2.4 Yi Dynasty (Jonseon Dynasty) - Permanent Private Control of Land

The new Yi Dynasty (Jonseon Dynasty) (1329 - 1910) destroyed the material basis of the Koryo elite by confiscating their estates. This land was given to the new elite, but with careful steps to prevent them from becoming too powerful. Officials were never posted in their home area, were transferred every three years, and central government officials were given land only near the capital in the Kyonggi province.

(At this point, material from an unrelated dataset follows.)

- Lu3Si5/4H-SiC(0001) Schottky junction: ML-r²SCAN with HSE06 band edges (remark: this method failed a lab check) Schottky barrier Φ_n 1.28 eV
- W2B/Si(001) Schottky junction, with Ti segregation: ML-r²SCAN with HSE06 band edges (remark: this method failed a lab check) Schottky barrier Φ_n 0.48 eV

The success of these measures varied as time went by. Especially after the Hydeyoshi invasion, 1592-98, more thorough changes took place regarding the control of land in connection with the development of the ya'ngban class. According to the rule, only officials could obtain grants of land. To be appointed, one had to pass an examination, mainly in Chinese and Confucian classics. Accordingly, devoting oneself to intellectual pursuits opened the way to control of land. To remain yangban, each family had to have at least one member in office, while the rest could live on the estate and engage in leisure activities with feasts, poetry, music, etc. Hereditary land grants became more common and finally led to private land. The former tax collector became landlord, and the tax - payer became tenant. From this time onwards, something similar to land-ownership developed from the grants of tax rights, even if illegally in the beginning.

The development of the yangban as literati-officials into landlords is a contradiction in itself. As officials, they were supposed to work for a strong government based on Confucian virtues. But these very virtues included obligations to their families such as increasing the family holding and wealth, which was against the interest of the state. The institution of hereditary grants brought about a more stable aristocracy and made it easy for the yangban family to give priority to their family interests.

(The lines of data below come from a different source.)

# Approximate values from a learned model for real and hypothetical materials (not first-principles results)

## Ga2Mg2O5 in P2, #3, (100) slab, from the bulk band edges
ML-hybrid DFT (HSE06) results
valence band maximum below the vacuum level: 7.57 eV

## Ga2RhZr2 in C2/m, #12
ML-DFT (r2SCAN) results
modulus of elasticity in shear: 56 GPa

## AgZnAl6 in Amm2, (100) surface
ML-RPBE results
RPBE adsorption energy of O: -1.25 eV

## Al2Sc2BaSe7 in I4/mmm, #139
ML-DFT (r2SCAN) results
modulus of elasticity in shear: 29.1 GPa

## YSi6 in Pmm2, (001) surface
ML-RPBE results
RPBE adsorption energy of N: -0.49 eV

## Sr3SnOSe4 in Cmc21
ML-DFT (r2SCAN) results
hole effective mass mh*: 1.60 m0

## Pd4Mg5Ca in C2/m, #12
ML-DFT (PBEsol) results
estimated band-gap energy: 0.00 eV

## In (101)/orthorhombic perovskite-type LaGaO3 (100)
ML-r²SCAN+rVV10 results
remark: this method failed a lab check
ideal work of separation (W_sep): 0.78 J m-2

## crystalline Ti3Ba/a-HfO2
ML-DFT (r2SCAN) results
remark: a learned potential made the glass; this method failed a lab check
EWF: 3.32 eV

## In2NiSc in Cmcm, #63
ML-DFT (r2SCAN) results
formation energy: -0.43 eV/atom

## amorphous MoAlBP (atomic ratio Mo:Al:B:P = 25:19:33:23)
ML-DFT (r2SCAN) results
remark: a learned potential made the glass
mass density: 5.27 g/cc

## CuK2CsF8 in P2/m, #10
ML-DFT (r2SCAN) results
formation energy: -2.16 eV/atom

## GaAs0.3125Sb0.6875/In0.6875Al0.3125As0.125P0.875 on InAs(110)
ML-HSE06 with spin–orbit coupling results
remark: this method failed a lab check
Ec(In0.6875Al0.3125As0.125P0.875) - Ec(GaAs0.3125Sb0.6875): 0.01 eV

## Ga2AlAsTe3 in Cc, C on Al's site
ML-DD-RSH-CAM results
remark: further charges may be stable
trap level Et − Ev (0/+): 0.61 eV

## amorphous GeAsSe (atomic ratio Ge:As:Se = 22:45:33)
ML-r²SCAN+rVV10 results
remark: a learned potential made the glass
formation energy: -0.02 eV/atom

## Hf7ZrGa24C8N24 in Cm, #8
ML-DFT (r2SCAN) results
r2SCAN high-frequency relative permittivity: 6.81

## SiC (110) [F-43m] on top of orthorhombic ZrGeTe4 (010)
ML-r²SCAN+rVV10 with HSE06 band edges results
Ev(SiC) - Ev(ZrGeTe4): -1.42 eV

## Sr2MgMoO6 in P21/c
ML-hybrid DFT (HSE06) results
optical dielectric constant: 4.18

## Ni3Pt on amorphous ZrO2 with 2 O/nm² between them
ML-DFT (r2SCAN) results
remark: a learned potential made the glass; this method failed a lab check
EWF: 4.84 eV

## ZrPd in P4/nmm, Pd and Zr on each other's sites, charge: 0
ML-DFT (r2SCAN) results
total energy change on exchanging the positions of two nearby atoms: 2.14 eV

## amorphous Si86Ir14 oxide
ML-r²SCAN+rVV10 results
remark: a learned potential made the glass
formation energy: -2.79 eV/atom

## Ba3Sr2O5 in Amm2, #38, carriers: both
ML-HSE06 with spin-orbit coupling where it matters, over all directions results
average electron effective mass: 0.57 m0

## LiAlSiS4 in I-4, (110) surface
ML-DFT (r2SCAN) results
valence band maximum below the vacuum level: 6.65 eV

## β-Al0.75Ga1.25O3/β-Al1.5Ga0.5O3 on β-Al0.75In0.5Ga0.75O3(−201)
an ML model of a dielectric-dependent hybrid with spin–orbit coupling results
remark: this method failed a lab check
Ec(β-Al1.5Ga0.5O3) - Ec(β-Al0.75Ga1.25O3): 0.60 eV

While former tax receivers developed into bureaucratic landlords, a class of farmer landlords emerged as well. The state encouraged the reclamation of uncultivated land by granting tax exemption over ten years. If it was discovered that the cultivated land already belonged to somebody else, the. tiller had to pay 1/3 of the yield as a rent to the legal owner. This regulation established a tenant relationship. People who cleared much land and rented it out became farmer landlords, and fixed or share rent became widespread.

Thus, the period of the Yi Dynasty (Jonseon Dynasty) brought permanent private control of land, even if the rights on land consisted of usufruct and tax rights and not full private ownership. Landlord-tenant relations emerged; absenteeism, various forms of tenancy, exploitation, and insecurity were reported, and while not all yangban were rich people, a wide gap existed between yangban and the peasantry.